CHAPTER 5 SANITARY AND PHYTOSANITARY MEASURES.pdf
CHAPTER 5
SANITARY AND PHYTOSANITARY MEASURES
Article 5.1: Definitions
For the purposes of this Chapter:
(a)the definitions provided in Annex A of the SPS Agreement shall apply;
(b)relevant definitions developed by Codex Alimentarius Commission, the World Organisation for Animal Health, and the International Plant Protection Convention shall be taken into account;
(c)competent authorities means those authorities within each Party recognised by the national government as responsible for developing and administering the sanitary and phytosanitary measures within that Party; and
(d)emergency measure means a sanitary or phytosanitary measure that is applied by an importing Party to a relevant exporting Party to address an urgent problem of human, animal or plant life or health protection that arises or threatens to arise in the Party applying the measure.
Article 5.2: Objectives
The objectives of this Chapter are to:
(a)protect human, animal or plant life or health in the Parties through the development, adoption, and application of sanitary and phytosanitary measures, while facilitating trade by minimising the negative effects on trade among the Parties;
(b)enhance the practical implementation of the SPS Agreement;
(c)enhance the transparency and understanding of the development and application of sanitary and phytosanitary measures of the Parties;
(d)strengthen cooperation, communication, and consultation among the Parties in the field of sanitary and phytosanitary measures; and
(e)encourage the Parties’ participation in the development and adoption of international standards, guidelines, and recommendations.
Article 5.3: Scope
This Chapter shall apply to all sanitary and phytosanitary measures of the Parties, which may, directly or indirectly, affect trade among the Parties.

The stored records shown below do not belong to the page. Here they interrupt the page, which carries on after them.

DFT results

| Crystal | Case | Theory | Remark | Result |
|---|---|---|---|---|
| diamond cubic Si | complex formed by a substitutional Au atom and a C interstitial, charge -2, Cs symmetry, local vibrational mode: the 2nd highest of 2 | PBEsol at r²SCAN's lattice | - | harmonic wavenumber for a supercell of 64 lattice sites with single-k-point sampling 694 1/cm |
| amorphous SiO2 with 4.1 OH per nm² | band of the bend of OH bonded to Si (mixed with the Si-O stretch of OH bonded to Si; one mode per cell) at the reacting site before the step O-H* + (O)2HfCl2* → (O)3HfCl* + HCl (earlier: HfCl4 binds at O-H and loses Cl as HCl, then the grafted group loses Cl as HCl to another O-H), 1.5 nm² cell | r²SCAN+rVV10 | such values missed their lab check in r2SCAN+rVV10; one small patch, and a learned potential made the glass | harmonic frequency 898 1/cm |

DFT results

r2SCAN with semicore states run on low-density a-InGaZnO4 (ρ = 5.53 g/cm³), O atom (bonded to 1 In, 1 Ga and 1 Zn at 1.85 to 2.06 Å), non-defective cell, melt-quench realization 4 (remark: such values missed their lab check; a learned potential made the glass) finished: quadrupole coupling C_Q of ¹⁷O = 4.86 MHz
HSE06 run on alpha-quartz SiO2 (P3221), B on Si's site next to a vacancy of O, charge 0, spin 1/2, about C1 symmetry, nucleus: B with 3 O at 1.36 to 1.37 Å, part of the defect, 3.6 Å from the atom with the most spin (remark: in a test radical the isotropic part was over 25% off the all-electron value) finished: principal ¹¹B hyperfine value (smallest in size) = 1.02 MHz, principal ¹¹B hyperfine value (middle in size) = -1.53 MHz, principal ¹¹B hyperfine value (largest in size) = -1.60 MHz, core-polarization part of the isotropic ¹¹B hyperfine coupling = 0.16 MHz
r2SCAN+rVV10//rev-vdW-DF2 run on reaction TiI4* + Si* → TiI3* + SiI* on Si-terminated C54-TiSi2(111) precovered with 8.8 Si per nm², 1.36 nm² surface supercell (remark: the same calculation in rev-vdW-DF2 missed its lab check on clean surfaces' barriers) finished: activation barrier from the separately adsorbed reactants = 0.42 eV, energy of the transition state less that on the clean surface, both relative to the gas = 1.21 eV
r2SCAN+rVV10//rev-vdW-DF2 run on scission of surface-bound CCHCHC(CH)CHC into surface-bound CCHCHCCHC and CH on Ru(0001) (remark: not checked against measurements) finished: reaction energy (each species adsorbed separately) = -0.51 eV
r2SCAN + one-dimensional multiphonon theory with HSE06 coupling run on m-hafnium dioxide, Os dopant on a Hf site, overall spin moment 3 μB when the defect charge is +1, 2 μB when it is 0 (remark: the host also self-traps holes; other routes probably dominate; such values missed their lab check badly, and real capture can be far faster) finished: direct multiphonon capture cross-section at 300 K (hole capture at charge 0) = 2.7e-23 cm²
transition-state theory on optB88-vdW//r2SCAN+rVV10 run on clean molybdenum (110) surface, reaction MoO2Cl2 → MoOCl2* + O* at a full inhibitor layer of pyrrole (bound by pyrrole → C4H4N* + ½ H2; 4.6 per nm²), supercell area 1.54 nm², p_gas = 10 Pa (remark: not checked against measurements; from a constrained structure, not a true saddle; includes a rearrangement of the surface; the inhibitors move aside, over an unknown barrier; the top may be a constrained point on the way into the layer; with estimated vibrations) finished: log10 of the reverse rate constant in s⁻¹ (400 °C) = 3.4
rev-vdW-DF2//r2SCAN+rVV10 run on Si(100)-(2×1) passivated with one Cl per dimer atom (two per dimer), etch step (*Si)GeCl3 + Cl(g) → *Si• + GeCl4(g) (Cl• breaking the last Ge-Si back bond, from the Ge side; once the site has reacted with 2 Cl2; Ge in place of the reacting Si atom), surface unit cell of 1.18 nm² (remark: not checked against measurements; includes the strain of a crowded layer; without the halogen atom's spin-orbit coupling) finished: adsorption energy before reaction (negative if bound) = -0.48 eV, reaction energy (from the separated reactants to the separated products) = -3.55 eV
LAK + Landauer transport run on asymmetric 35.4° grain boundary (1 -4 1)/(-11 -4 5) (Σ27) in fcc Ir (remark: the same calculation in r2SCAN missed its lab check; a form of nearly equal energy has another resistance) finished: specific resistance = 0.649 fΩ m², mean electron reflection probability (incident from the (1 -4 1) grain) = 56.9 %, mean electron reflection probability (incident from the (-11 -4 5) grain) = 56.1 %, Landauer conductance per area = 0.8707 ×10¹⁵ S/m²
(11$\bar{2}$0)-oriented rhombohedral Cu$_2$Ni$_3$Hf surface (R3m, no. 160), spin-paired calculation / r2SCAN / surface energy γ: 2.28 J/m^2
First-principles data

β-Hg2MoO4; r²SCAN+D3(BJ) (remark: doubtful); conduction-band effective mass: 1.04 m_0
Al5GaN6 (P4/mmm, #123); BLYP; conduction-band effective mass: 0.56 m_0
CsRbCd2F6 (Fm-3m), +2% uniaxial strain along [111], other dimensions held; PW91; conduction-band effective mass: 0.41 m_0
CaCdF4 (P4/mmm, #123), +1.6% biaxial strain in (100), no Poisson relaxation; MS2; conduction-band effective mass: 0.51 m_0
cotunnite-type CaH2 (Pnma, #62), -2.4% biaxial strain in (010), no Poisson relaxation; PBE+D3(BJ) (remark: doubtful: the result may have an error that comes from the set-up or the analysis); conduction-band effective mass: 0.73 m_0
Ga4AsP3 (P-43m, #215), -2.4% [110] uniaxial strain; DFT (PBE); conduction-band effective mass: 0.12 m_0
NaLiSO4 (P63, #173); DFT (PBE); conduction-band effective mass: 0.61 m_0
calcite-type SrCO3, +1.5% [1-100] uniaxial strain; DFT (r2SCAN); conduction-band effective mass: 0.68 m_0
InGaAl2Se6 (Cm, #8); DFT (LDA); conduction-band effective mass: 0.21 m_0
Zr3Si3N8 (P-6), on the lattice of Ge3Si3N8; optB88-vdW; conduction-band effective mass: 0.49 m_0
InGaO3 (Cm, #8), +2% [001] uniaxial strain; DFT (PBEsol); conduction-band effective mass: 0.18 m_0
HfZrN2Br2, free-standing 2D crystal, +3% in-plane uniaxial strain perpendicular to the shortest lattice vector; DFT (LDA); conduction-band effective mass: 0.62 m_0
ZrTiO4 (P21/m), at 3 GPa; DFT (r2SCAN) (remark: doubtful: the cell's symmetry or starting geometry may have kept it from a lower structure); conduction-band effective mass: 1.21 m_0
ZrSi5C4Ge2 (R3, #146); DFT (r2SCAN); conduction-band effective mass: 0.85 m_0
CuAlS2 (I-42d), on the lattice of CuAlSe2; DFT (PBE); conduction-band effective mass: 0.16 m_0; vs lab value: unstrained CuAlS2 (I-42d): electron mass = 0.12 m_e (single crystal, exciton reflectivity analysis)
moschelite (HgI) (I4/mmm), +1.5% uniaxial strain along [100]; rev-vdW-DF2; conduction-band effective mass: 0.18 m_0
KScTi2O6 (I-42m); DFT (PBEsol); conduction-band effective mass: 1.27 m_0
Sn3PtS7Se (R3m, #160); DFT (PBEsol) (remark: doubtful); conduction-band effective mass: 0.50 m_0
AlB5N6 (P-62m); DFT (r2SCAN) (remark: doubtful); conduction-band effective mass: 0.77 m_0
NaBiTe2 (Fdd2, #43); DFT (PBE); conduction-band effective mass: 0.21 m_0
PbZrO2Se (P4/mmm, #123), external pressure of 15 GPa; DFT (r2SCAN) (remark: doubtful: the cell may not be fully relaxed); conduction-band effective mass: 0.13 m_0
tetragonal WO3 (P4/nmm, #129), -3% (001) biaxial strain; DFT (r2SCAN) (remark: doubtful); conduction-band effective mass: 0.28 m_0; vs lab value: unstrained WO3 (P21/c): electron mass = 0.9 m_e (298 K, approximate value)
TiSi3O8 (P3m1); BLYP (remark: doubtful); conduction-band effective mass: 4.75 m_0
GeSe2 (I-42d, #122); DFT (PBE) (remark: doubtful); conduction-band effective mass: 0.83 m_0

[r2SCAN+rVV10] Ba₄NSb₂ [I4/mmm, no. 139]: electric field gradient (EFG) V_zz at antimony nuclei = -4.87 ×10²¹ V/m², (V_xx − V_yy)/V_zz at the Sb site = 0.00, magnitude of e²qQ/h at the Sb site = 64.0 MHz, highest Sb NQR frequency = 19.2 MHz, electric field gradient (EFG) V_zz at nitrogen nuclei = -0.81 ×10²¹ V/m², (V_xx − V_yy)/V_zz at the N site = 0.00
[r2SCAN meta-GGA] Fe3GeC [C2/c]: ⟨V_Bader⟩(Fe) = 10.3 Å^3, ⟨V_Bader⟩(Ge) = 16.0 Å^3, ⟨V_Bader⟩(C) = 9.1 Å^3
[r2SCAN with spin–orbit coupling] BBiGa₂O₆ [C2/c, no. 15]: energy separation of the spin-split valence bands = 0.00 meV, coefficient α of the SOC-induced valence-band spin splitting = 0.00 eV Å, magnitude of the conduction-band spin splitting = 0.00 meV, linear spin-splitting coefficient of the conduction band = 0.00 eV Å
[r2SCAN with spin–orbit coupling] BiCs₃Se₆Y₂ [C2/m, no. 12]: energy separation of the spin-split valence bands = 0.00 meV, coefficient α of the SOC-induced valence-band spin splitting = 0.00 eV Å, magnitude of the conduction-band spin splitting = 0.00 meV, linear spin-splitting coefficient of the conduction band = 0.00 eV Å
[r2SCAN meta-GGA] BiMg₁₄Ni [P6̄m2, no. 187]: B_0 = 44 GPa
[r2SCAN meta-GGA] CaNiPd [Imma, no. 74]: ⟨V_Bader⟩(Ca) = 13.0 Å^3, ⟨V_Bader⟩(Ni) = 16.4 Å^3, ⟨V_Bader⟩(Pd) = 21.4 Å^3
[r2SCAN meta-GGA] Ca2Ti2SnO8 [C2/m]: average volume per atom = 12.9 A^3/atom
[r2SCAN+U] Fe₂O₄Y [C2/m, no. 12]: modulus of elasticity in shear = 61.6 GPa, elastic modulus = 164 GPa, ν = 0.33, theoretical density = 4.97 g/cm^3, hydrostatic bulk modulus = 159 GPa, A^U = 0.23
[r2SCAN meta-GGA] O₄Rb₂W [C2/m, no. 12]: formation energy per atom = -2.36 eV/atom
[r2SCAN meta-GGA] bromopyromorphite (BrO₁₂P₃Pb₅): rate of change of the band gap with pressure = -33.4 meV/GPa, calculated dE_g/d ln V = 1.89 eV, calculated V(∂E_g^dir/∂V) = 1.17 eV, hydrostatic bulk modulus = 56.7 GPa
[r2SCAN meta-GGA] Hf3NiIr2ZnAl2 [Amm2]: position of the reflectivity dip = 560 nm, reflectivity at the bottom of the spectral dip = 49 %
[r2SCAN meta-GGA] As₂LaNi₄ [R3̄m, no. 166]: ⟨V_Bader⟩(La) = 21.7 Å^3, ⟨V_Bader⟩(Ni) = 11.9 Å^3, ⟨V_Bader⟩(As) = 18.7 Å^3
[r2SCAN meta-GGA] Nb5B2As [I4/mcm]: electric field gradient (EFG) V_zz at boron nuclei = 0.67 ×10²¹ V/m², (V_xx − V_yy)/V_zz at the B site = 0.27, magnitude of e²qQ/h at the B site = 0.658 MHz, highest B NQR frequency = 0.333 MHz, electric field gradient (EFG) V_zz at arsenic nuclei = 6.13 ×10²¹ V/m², (V_xx − V_yy)/V_zz at the As site = 0.00
[r2SCAN meta-GGA] Ag₆CrF₁₂ [R3̄, no. 148]: silver 4d density of states at the Fermi energy per eV per silver atom = 0.52, chromium 3d density of states at the Fermi energy per eV per chromium atom = 0.52, fluorine 2p density of states at the Fermi energy per eV per fluorine atom = 0.13
[r2SCAN meta-GGA] CuIn₈ [I4/mmm, no. 139]: d_NN(In–In) = 3.08 Å, NN Cu–In separation = 3.14 Å
[r2SCAN+U] RaCo₂CmO₅ [P4/mmm, no. 123]: magnitude of the Co spin magnetic moment with spin-orbit coupling = 2.34 μB, abs(m_s) on Cm (SOC) = 6.16 μB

Simulation summary

MgZrIrIn [F-43m]; r2SCAN; mean electron effective mass 1.06 m_e
Pt₅Cu₆Zn [#71], (001) face, 17.1 Å slab; r2SCAN; density of states within about 0.2 eV of the Fermi level 0.460 states/eV per atom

Calculated properties

## Ba3Al2As4 [C2/c, no. 15]
r²SCAN+rVV10 results
Al–As nearest-neighbor distance: 2.49 angstrom
Ba–As nearest-neighbor distance: 3.23 angstrom

## BaCuAl2 [Cmcm, no. 63]
r²SCAN results
average volume per atom: 24 Å^3/atom

## Y2MoRu3 [R-3m, no. 166]
r²SCAN results
volume-normalised absorption cross-section of a small spherical particle in water over 400–700 nm: 10 μm²/μm³
volume-normalised absorption cross-section of a small spherical particle in water over 700–1350 nm: 3.8 μm²/μm³

## MgHf2Al3 [P6_3/mmc, no. 194]
r²SCAN results
Hf 5d projected DOS at the Fermi level (states/eV per Hf atom): 1.14
Al 3p projected DOS at the Fermi level (states/eV per Al atom): 0.13

## Ag3SiCl2F6 [C2/m]
r²SCAN results
unscreened plasma frequency: 1.10 eV
Fermi velocity v_F (rms): 1.56 ×10⁵ m/s
interconnect figure of merit ρλ: 67.8 ×10⁻¹⁶ Ω m²
smallest principal plasma frequency: 0.73 eV
ω_p,max: 1.48 eV
resistivity–mean free path product along the best axis: 40.2 ×10⁻¹⁶ Ω m²

## 2H-SiC [P63mc]
r²SCAN results
rigidity modulus: 201 GPa
Young's modulus: 466 GPa
Poisson's coefficient ν: 0.16
volumetric mass density: 3.22 g/cm3
hydrostatic bulk modulus: 228 GPa
elastic anisotropy index Aᵁ: 0.17
experiment: density = 3.2 g/cm³ (2H wurtzite, single crystal, X-ray density, X-ray diffraction); SiC (phase not stated): shear modulus = 181 GPa (ceramic, 99.99% purity), Poisson's ratio = 0.17 (dense ceramic), bulk modulus = 224 GPa; SiC (α, P63mc): Young's modulus = 410 GPa (ceramic of density 3.10 g/cm3)

## chalcopyrite MgGeSb2
r²SCAN+rVV10 results
in-plane electron effective mass m*_ab: 0.26 m0
conduction-band effective mass along c: 0.25 m0

## KHgBrF2 [P21/m]
r²SCAN+rVV10 shifted to the HSE06 gap results
index of refraction along b at a wavelength of 589 nm: 1.68
index of refraction at 589 nm for light polarized 34° from the c-axis: 1.70
n(589 nm) at 24° from the a axis: 1.90

## Li9Mg3(PO4)4F3 [P63]
r²SCAN results
average volume per atom: 10 Å^3/atom

## Li2NbCl6 [Pnnm, no. 58]
HSE results
highest Nb on-site moment magnitude within atom-centered spheres: 0.65 μB

## Ba8RhAu2Ga [Cmmm, no. 65]
r²SCAN results
EFG tensor eigenvalue V_zz for Rh: -1.60 ×10²¹ V/m²
quadrupole asymmetry parameter for rhodium: 0.74
EFG tensor eigenvalue V_zz for Ga: -6.05 ×10²¹ V/m²
quadrupole asymmetry parameter for gallium: 1
magnitude of the Ga quadrupole coupling constant: 25.0 MHz
highest zero-field quadrupole resonance frequency of the Ga nuclei: 14.4 MHz

## LaMgSb2 [P4/nmm, no. 129]
r²SCAN+rVV10 results
Mg–Sb nearest-neighbor distance: 2.92 angstrom
shortest Sb–Sb distance: 3.15 angstrom
La–Sb nearest-neighbor distance: 3.31 angstrom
Task: estimate the r2SCAN meta-GGA result for Ta2NbPt (P42/mmc).
Answer: imaginary part of the interband dielectric function at 3 eV 16 and imaginary part of the interband dielectric function at 5 eV 10

Task: estimate the r2SCAN meta-GGA result for monoclinic CuPdHf4P2 (No. 6).
Answer: imaginary part of the interband dielectric function at 0.5 eV 60, imaginary part of the interband dielectric function at 0.75 eV 41, imaginary part of the interband dielectric function at 1 eV 31, imaginary part of the interband dielectric function at 1.25 eV 21, imaginary part of the interband dielectric function at 1.5 eV 16 and imaginary part of the interband dielectric function at 2 eV 14

Q: What does r2SCAN meta-GGA give for tetragonal Al2YLa2 (No. 127)?
A: The imaginary part of the interband dielectric function at 0.5 eV is 40, the imaginary part of the interband dielectric function at 0.75 eV is 56, the imaginary part of the interband dielectric function at 1 eV is 48, the imaginary part of the interband dielectric function at 1.25 eV is 31, the imaginary part of the interband dielectric function at 1.5 eV is 18 and the imaginary part of the interband dielectric function at 2 eV is 13.

Task: estimate the r2SCAN meta-GGA result for orthorhombic Al5Pd6Hf (No. 71).
Answer: imaginary part of the interband dielectric function at 0.5 eV 84, imaginary part of the interband dielectric function at 0.75 eV 45, imaginary part of the interband dielectric function at 1 eV 32, imaginary part of the interband dielectric function at 1.25 eV 19, imaginary part of the interband dielectric function at 1.5 eV 17 and imaginary part of the interband dielectric function at 2 eV 14

Q: What does r2SCAN meta-GGA give for Hf2Co (C2/m)?
A: The imaginary part of the interband dielectric function at 0.5 eV is 84, the imaginary part of the interband dielectric function at 0.75 eV is 47, the imaginary part of the interband dielectric function at 1 eV is 37, the imaginary part of the interband dielectric function at 1.25 eV is 33, the imaginary part of the interband dielectric function at 1.5 eV is 31 and the imaginary part of the interband dielectric function at 2 eV is 24.

Q: What does r2SCAN meta-GGA give for tetragonal IrZrHf2 (No. 123)?
A: The imaginary part of the interband dielectric function at 0.5 eV is 80, the imaginary part of the interband dielectric function at 0.75 eV is 53, the imaginary part of the interband dielectric function at 1 eV is 41, the imaginary part of the interband dielectric function at 1.25 eV is 28, the imaginary part of the interband dielectric function at 1.5 eV is 26 and the imaginary part of the interband dielectric function at 2 eV is 23.

Q: What does r2SCAN meta-GGA give for tetragonal Mg4YCa3 (No. 123)?
A: The imaginary part of the interband dielectric function at 3 eV is 7.7 and the imaginary part of the interband dielectric function at 5 eV is 2.7.

Task: estimate the r2SCAN meta-GGA result for tetragonal Ga4Sc2Y (No. 139).
Answer: imaginary part of the interband dielectric function at 0.5 eV 43, imaginary part of the interband dielectric function at 0.75 eV 18, imaginary part of the interband dielectric function at 1 eV 16, imaginary part of the interband dielectric function at 1.25 eV 22, imaginary part of the interband dielectric function at 1.5 eV 27 and imaginary part of the interband dielectric function at 2 eV 13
[r²SCAN] orthorhombic HfFeSi in Pnma: density = 9.75 g/cm³, energy above competing phases = -60 meV/atom, cohesive energy = 5.92 eV/atom, states at Fermi level = 0.21 per eV per atom
[r²SCAN+rVV10] orthorhombic CuGa3P2Se2(113) surface in Fmm2: surface energy = 0.9 J/m2
[HSE06] Sn4Te3S in Pmn21: calculated band gap = 0.3 eV
[r²SCAN] LiSmSn in P63mc: shear modulus = 44 GPa, Young's modulus = 105 GPa
[r²SCAN] tetragonal Cu2BeSiTe4(110) surface in I-4: surface energy = 0.6 J/m2
[r²SCAN] olivine-type CaMgGeO4(100) surface: ionization potential = 4.1 eV
[r²SCAN] orthorhombic BaPdS2 in Cmcm: lattice thermal conductivity along a at 300 K by the Boltzmann equation in r2SCAN = 1.26 W/(m K), lattice thermal conductivity along b at 300 K by the Boltzmann equation in r2SCAN = 1.29 W/(m K), lattice thermal conductivity along c at 300 K by the Boltzmann equation in r2SCAN = 2.32 W/(m K), free path beyond which half of the heat is carried at 300 K by the Boltzmann equation in r2SCAN = 5.6 nm, mean lattice thermal conductivity with one isotope of each element at 300 K by the Boltzmann equation in r2SCAN = 1.64 W/(m K), share of the heat-carrying phonons' scattering that is by four-phonon collisions at 300 K by the Boltzmann equation in r2SCAN = 21.2 %
[HSE06] Zn5Se4S in I-4: volume = 22 Å³/atom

DFT results

According to HSE06+D3, SrTiN2 (P4/nmm) has a magnetic moment per atom of 0.00 μ_B/atom.
According to r²SCAN, cubic ZnAl$_5$O$_8$ (F-43m, no. 216) has a magnetic moment per atom of 0.00 μ_B/atom.
According to r2SCAN+rVV10, orthorhombic Zr$_3$WN$_6$ (Iba2, no. 45) has a magnetic moment per atom of 0.00 μ_B/atom.
At the r²SCAN level, tetragonal Mn$_2$Fe$_5$Al (I4/mmm, no. 139) shows a magnetic moment per atom of 1.55 μ_B/atom.
At the r²SCAN level, orthorhombic Y$_5$HfIr$_6$ (Cmmm, no. 65) shows a magnetic moment per atom of 0.00 μ_B/atom.
According to r²SCAN, BaCuGa (P63/mmc) (remark: the magnetic order is undecided) has a magnetic moment per atom of 0.00 μ_B/atom.
According to HSE06+D3, LiZnSb (P63mc) has a magnetic moment per atom of 0.00 μ_B/atom.
According to r²SCAN, hexagonal SrAuAs (P6$_3$/mmc, no. 194) has a magnetic moment per atom of 0.00 μ_B/atom.
At the HSE level, K2Zn3Se4 (Ibam) shows a magnetic moment per atom of 0.00 μ_B/atom.
According to r2SCANh, RaTi6O13 (P-1) has a magnetic moment per atom of 0.00 μ_B/atom.
At the r2SCAN+rVV10 level, monoclinic Ta$_2$Te$_3$ (C2/m, no. 12) shows a magnetic moment per atom of 0.00 μ_B/atom.
According to r²SCAN, tetragonal Mn$_4$RuGa$_5$ (P4/mmm, no. 123) has a magnetic moment per atom of 0.00 μ_B/atom.
According to HSE, AgCd2AlS4 (Cm) has a magnetic moment per atom of 0.00 μ_B/atom.
At the r²SCAN level, tetragonal Cs$_2$MnF$_5$ (P4/mmm, no. 123) shows a magnetic moment per atom of 0.00 μ_B/atom.
According to HSE, cubic Zn$_4$OS$_3$ (P-43m, no. 215) has a magnetic moment per atom of 0.00 μ_B/atom.
At the r2SCANh level, monoclinic AgGaTeS (Cc, no. 9) shows a magnetic moment per atom of 0.00 μ_B/atom.
At the r²SCAN level, Hf2NbAl (Cmcm) shows a magnetic moment per atom of 0.00 μ_B/atom.
According to r²SCAN, cubic Y$_4$MgCo (F-43m, no. 216) has a magnetic moment per atom of 0.00 μ_B/atom.
At the GGA-PBEsol level, YZr2N3 (I4/mmm) shows a magnetic moment per atom of 0.00 μ_B/atom.
At the HSE level, spinel MgRh$_2$O$_4$ (Fd-3m, no. 227) shows a magnetic moment per atom of 0.00 μ_B/atom.
According to r²SCAN, tetragonal CdIn$_4$I$_6$ (P4/mnc, no. 128) has a magnetic moment per atom of 0.00 μ_B/atom.
According to r²SCAN, Ti3Pd4Zn4 (Immm) has a magnetic moment per atom of 0.00 μ_B/atom.
At the r²SCAN level, monoclinic Tm$_2$Ta$_2$C$_3$ (C2/m, no. 12) (remark: 4f moments left out) shows a magnetic moment per atom of 0.00 μ_B/atom.
According to r²SCAN, orthorhombic Mg$_2$Al$_4$Ge$_5$O$_{18}$ (Cccm, no. 66) has a magnetic moment per atom of 0.00 μ_B/atom.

Article 5.4: General Provision
Each Party affirms its rights and obligations with respect to each other Party under the SPS Agreement.
Article 5.5: Equivalence
1.The Parties shall strengthen cooperation on equivalence in accordance with the SPS Agreement while taking into account the relevant decisions of the WTO Committee on Sanitary and Phytosanitary Measures (hereinafter referred to as “WTO SPS Committee” in this Chapter) and international standards, guidelines, and recommendations.
2.An importing Party shall recognise the equivalence of a sanitary or phytosanitary measure if an exporting Party objectively demonstrates to the importing Party that the exporting Party’s measure achieves the same level of protection as the importing Party’s measure, or that the exporting Party’s measure has the same effect in achieving the objective as the importing Party’s measure.
3.In determining the equivalence of a sanitary or phytosanitary measure, the importing Party shall take into account available knowledge, information, and experience, as well as the regulatory competence, of the exporting Party.
4.A Party shall, upon request, enter into consultation with the aim of achieving bilateral recognition arrangements on the equivalence of specified sanitary or phytosanitary measures. The recognition of equivalence under such bilateral recognition arrangements may be with respect to a single measure, a group of measures, or on a systems-wide basis. For this purpose, reasonable access shall be given by the exporting Party, upon request, to the importing Party for inspection, testing, and other relevant procedures.
5.As part of the consultation for equivalence recognition, on request of the exporting Party, the importing Party shall explain and provide:
(a)the rationale and objective of its measures; and
(b)the specific risks its measures are intended to address.
6.The exporting Party shall provide necessary information in order for the importing Party to commence an equivalence assessment. Once the assessment commences, the importing Party shall, upon request, and without undue delay, explain the process and plan for making an equivalence determination.
7.The consideration by a Party of a request from another Party for recognition of the equivalence of its measures with regard to a specific product, or group of products, shall not be in itself a reason to disrupt or suspend ongoing imports from the Party of the product or products in question.
8.When an importing Party recognises the equivalence of an exporting Party’s specific sanitary or phytosanitary measure, group of measures, or measures on a systems-wide basis, the importing Party shall communicate the decision in writing to the exporting Party and implement the measure within a reasonable period of time. The rationale shall be provided in writing by the importing Party in the event that the decision is negative.
9.The Parties involved in a positive determination of equivalence are encouraged, where mutually agreed, to share information and experiences at the Committee on Goods.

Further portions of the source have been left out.